▶ **ABOUT THIS EXERCISE**: List all the command lines that start with "#" in the tune2fs text below, in order of appearance and without the leading "#".

6. Using tune2fs to  adjust tunable filesystem parameters on ext2/ext3/ext4 filesystems (few examples)

a) To check whether really the filesystem was checked on boot time or check a random filesystem on the server for its last check up date with fsck:

#  tune2fs -l /dev/sda1 | grep checked
Last checked:             Wed Apr 17 11:04:44 2019

On some distributions like old Debian and Ubuntu, it is even possible to enable fsck to log its operations during check on reboot via changing the verbosity from NO to YES:

# sed -i "s/#VERBOSE=no/VERBOSE=yes/" /etc/default/rcS


If you're having the issues on old Debian Linuxes  and not on RHEL  it is possible to;

b) Enable all fsck repairs automatic on boot

by running via:
 

# sed -i "s/FSCKFIX=no/FSCKFIX=yes/" /etc/default/rcS


c) Forcing fcsk check on for server attached Hard Drive Partitions with tune2fs

# tune2fs -c 1 /dev/sdXY

Note that:
tune2fs can force a fsck on each reboot for EXT4, EXT3 and EXT2 filesystems only.

tune2fs can trigger a forced fsck on every reboot using the -c (max-mount-counts) option.

▶ **EXTRACTED MATERIAL**:
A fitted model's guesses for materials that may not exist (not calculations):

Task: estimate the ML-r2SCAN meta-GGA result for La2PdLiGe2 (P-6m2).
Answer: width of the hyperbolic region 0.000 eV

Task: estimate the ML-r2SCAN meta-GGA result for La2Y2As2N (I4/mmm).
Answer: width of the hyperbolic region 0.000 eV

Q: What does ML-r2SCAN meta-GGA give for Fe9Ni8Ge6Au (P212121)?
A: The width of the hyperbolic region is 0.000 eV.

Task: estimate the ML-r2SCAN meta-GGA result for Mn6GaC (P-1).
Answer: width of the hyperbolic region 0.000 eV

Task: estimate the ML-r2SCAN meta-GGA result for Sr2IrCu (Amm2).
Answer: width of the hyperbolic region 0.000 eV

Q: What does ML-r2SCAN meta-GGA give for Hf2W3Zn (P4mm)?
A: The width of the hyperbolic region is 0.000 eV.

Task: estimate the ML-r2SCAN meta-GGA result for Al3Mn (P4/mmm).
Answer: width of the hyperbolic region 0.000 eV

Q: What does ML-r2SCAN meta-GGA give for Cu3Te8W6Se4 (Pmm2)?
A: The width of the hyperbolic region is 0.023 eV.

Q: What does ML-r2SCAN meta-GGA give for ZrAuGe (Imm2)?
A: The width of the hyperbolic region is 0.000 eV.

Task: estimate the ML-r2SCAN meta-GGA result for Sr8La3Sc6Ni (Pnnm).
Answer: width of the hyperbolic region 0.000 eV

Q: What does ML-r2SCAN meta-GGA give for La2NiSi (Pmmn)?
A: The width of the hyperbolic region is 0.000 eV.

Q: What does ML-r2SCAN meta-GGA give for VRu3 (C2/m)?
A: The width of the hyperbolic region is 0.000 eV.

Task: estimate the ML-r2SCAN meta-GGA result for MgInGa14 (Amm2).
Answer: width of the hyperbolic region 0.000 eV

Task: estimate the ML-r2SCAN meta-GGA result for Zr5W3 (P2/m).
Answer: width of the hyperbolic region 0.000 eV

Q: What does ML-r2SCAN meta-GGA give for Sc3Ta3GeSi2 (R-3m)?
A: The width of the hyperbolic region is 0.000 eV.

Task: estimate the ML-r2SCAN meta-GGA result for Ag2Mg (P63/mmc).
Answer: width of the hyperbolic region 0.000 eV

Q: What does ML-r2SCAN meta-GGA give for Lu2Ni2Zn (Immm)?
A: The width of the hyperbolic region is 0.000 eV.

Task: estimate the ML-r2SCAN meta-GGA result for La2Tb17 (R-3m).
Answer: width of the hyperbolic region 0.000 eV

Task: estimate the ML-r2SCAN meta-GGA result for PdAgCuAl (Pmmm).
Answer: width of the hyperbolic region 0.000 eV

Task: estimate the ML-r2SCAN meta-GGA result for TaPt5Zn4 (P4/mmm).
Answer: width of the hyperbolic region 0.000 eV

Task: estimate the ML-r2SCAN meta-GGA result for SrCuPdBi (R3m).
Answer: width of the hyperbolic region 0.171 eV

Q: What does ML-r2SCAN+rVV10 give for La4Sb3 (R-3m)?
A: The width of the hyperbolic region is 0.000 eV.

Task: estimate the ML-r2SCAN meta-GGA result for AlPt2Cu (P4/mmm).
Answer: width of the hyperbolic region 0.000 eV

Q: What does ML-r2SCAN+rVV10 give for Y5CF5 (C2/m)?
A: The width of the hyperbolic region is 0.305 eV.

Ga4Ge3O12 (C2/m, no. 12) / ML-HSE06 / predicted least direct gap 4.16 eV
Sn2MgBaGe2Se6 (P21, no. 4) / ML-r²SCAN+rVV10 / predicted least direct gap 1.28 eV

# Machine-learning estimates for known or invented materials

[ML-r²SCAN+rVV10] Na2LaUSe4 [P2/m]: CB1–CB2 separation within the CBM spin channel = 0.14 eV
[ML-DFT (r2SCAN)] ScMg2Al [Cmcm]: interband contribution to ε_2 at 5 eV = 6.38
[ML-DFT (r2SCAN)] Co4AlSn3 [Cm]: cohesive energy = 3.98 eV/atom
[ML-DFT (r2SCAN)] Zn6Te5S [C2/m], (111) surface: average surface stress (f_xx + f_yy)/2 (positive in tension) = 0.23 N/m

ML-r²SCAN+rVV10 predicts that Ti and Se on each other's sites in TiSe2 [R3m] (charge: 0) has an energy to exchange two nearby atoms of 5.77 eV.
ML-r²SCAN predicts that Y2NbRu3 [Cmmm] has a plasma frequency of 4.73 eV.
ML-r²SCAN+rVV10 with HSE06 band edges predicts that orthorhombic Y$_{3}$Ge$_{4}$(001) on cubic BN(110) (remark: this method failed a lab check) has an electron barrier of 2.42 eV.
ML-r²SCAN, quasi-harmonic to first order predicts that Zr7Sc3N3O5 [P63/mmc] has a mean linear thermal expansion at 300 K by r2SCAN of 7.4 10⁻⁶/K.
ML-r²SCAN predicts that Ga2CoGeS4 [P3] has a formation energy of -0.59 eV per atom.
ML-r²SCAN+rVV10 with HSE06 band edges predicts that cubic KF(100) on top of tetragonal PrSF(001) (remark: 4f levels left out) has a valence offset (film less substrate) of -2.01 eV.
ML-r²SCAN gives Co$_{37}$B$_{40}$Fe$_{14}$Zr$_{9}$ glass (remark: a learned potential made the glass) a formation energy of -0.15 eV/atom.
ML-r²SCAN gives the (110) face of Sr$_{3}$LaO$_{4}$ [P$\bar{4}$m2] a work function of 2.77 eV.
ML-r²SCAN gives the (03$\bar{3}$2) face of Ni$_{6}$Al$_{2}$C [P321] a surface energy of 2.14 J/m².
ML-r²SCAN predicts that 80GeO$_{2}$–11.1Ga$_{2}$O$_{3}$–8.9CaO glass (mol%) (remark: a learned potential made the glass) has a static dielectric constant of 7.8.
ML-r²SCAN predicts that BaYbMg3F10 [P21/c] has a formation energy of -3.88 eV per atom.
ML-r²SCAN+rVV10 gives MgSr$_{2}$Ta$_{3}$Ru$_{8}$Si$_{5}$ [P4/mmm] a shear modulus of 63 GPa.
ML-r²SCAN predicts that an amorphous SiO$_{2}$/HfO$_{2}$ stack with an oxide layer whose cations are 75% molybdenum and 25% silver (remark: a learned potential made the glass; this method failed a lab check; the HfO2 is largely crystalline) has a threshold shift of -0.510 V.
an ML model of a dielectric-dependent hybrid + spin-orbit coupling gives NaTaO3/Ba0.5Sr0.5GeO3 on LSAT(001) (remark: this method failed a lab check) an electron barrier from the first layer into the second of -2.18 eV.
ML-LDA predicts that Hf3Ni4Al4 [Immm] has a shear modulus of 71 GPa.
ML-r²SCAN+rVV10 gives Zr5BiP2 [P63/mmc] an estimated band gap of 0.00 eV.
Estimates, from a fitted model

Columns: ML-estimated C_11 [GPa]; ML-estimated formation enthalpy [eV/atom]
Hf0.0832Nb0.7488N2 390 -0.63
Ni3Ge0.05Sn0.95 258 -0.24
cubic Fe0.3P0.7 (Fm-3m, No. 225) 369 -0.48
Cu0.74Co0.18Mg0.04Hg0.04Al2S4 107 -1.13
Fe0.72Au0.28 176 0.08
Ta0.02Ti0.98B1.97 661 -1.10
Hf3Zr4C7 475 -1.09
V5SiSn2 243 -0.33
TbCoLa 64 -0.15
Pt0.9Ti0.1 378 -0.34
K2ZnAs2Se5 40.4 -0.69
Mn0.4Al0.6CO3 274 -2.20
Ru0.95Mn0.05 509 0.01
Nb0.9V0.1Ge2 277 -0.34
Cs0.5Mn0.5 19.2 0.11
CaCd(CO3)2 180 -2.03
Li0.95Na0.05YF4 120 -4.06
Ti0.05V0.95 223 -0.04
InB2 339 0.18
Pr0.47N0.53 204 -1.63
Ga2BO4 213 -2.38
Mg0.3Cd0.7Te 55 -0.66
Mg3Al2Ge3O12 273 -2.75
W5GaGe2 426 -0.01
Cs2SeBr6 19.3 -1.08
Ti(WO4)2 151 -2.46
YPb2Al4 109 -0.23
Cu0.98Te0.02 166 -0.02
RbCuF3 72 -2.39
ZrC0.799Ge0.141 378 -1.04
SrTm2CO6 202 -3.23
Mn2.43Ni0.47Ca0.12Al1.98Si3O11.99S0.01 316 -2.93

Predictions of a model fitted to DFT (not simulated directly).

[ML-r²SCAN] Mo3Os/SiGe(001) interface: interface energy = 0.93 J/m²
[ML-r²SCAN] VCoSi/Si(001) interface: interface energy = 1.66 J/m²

▶ **ANSWER**:
- tune2fs -l /dev/sda1 | grep checked
- sed -i "s/#VERBOSE=no/VERBOSE=yes/" /etc/default/rcS
- sed -i "s/FSCKFIX=no/FSCKFIX=yes/" /etc/default/rcS
- tune2fs -c 1 /dev/sdXY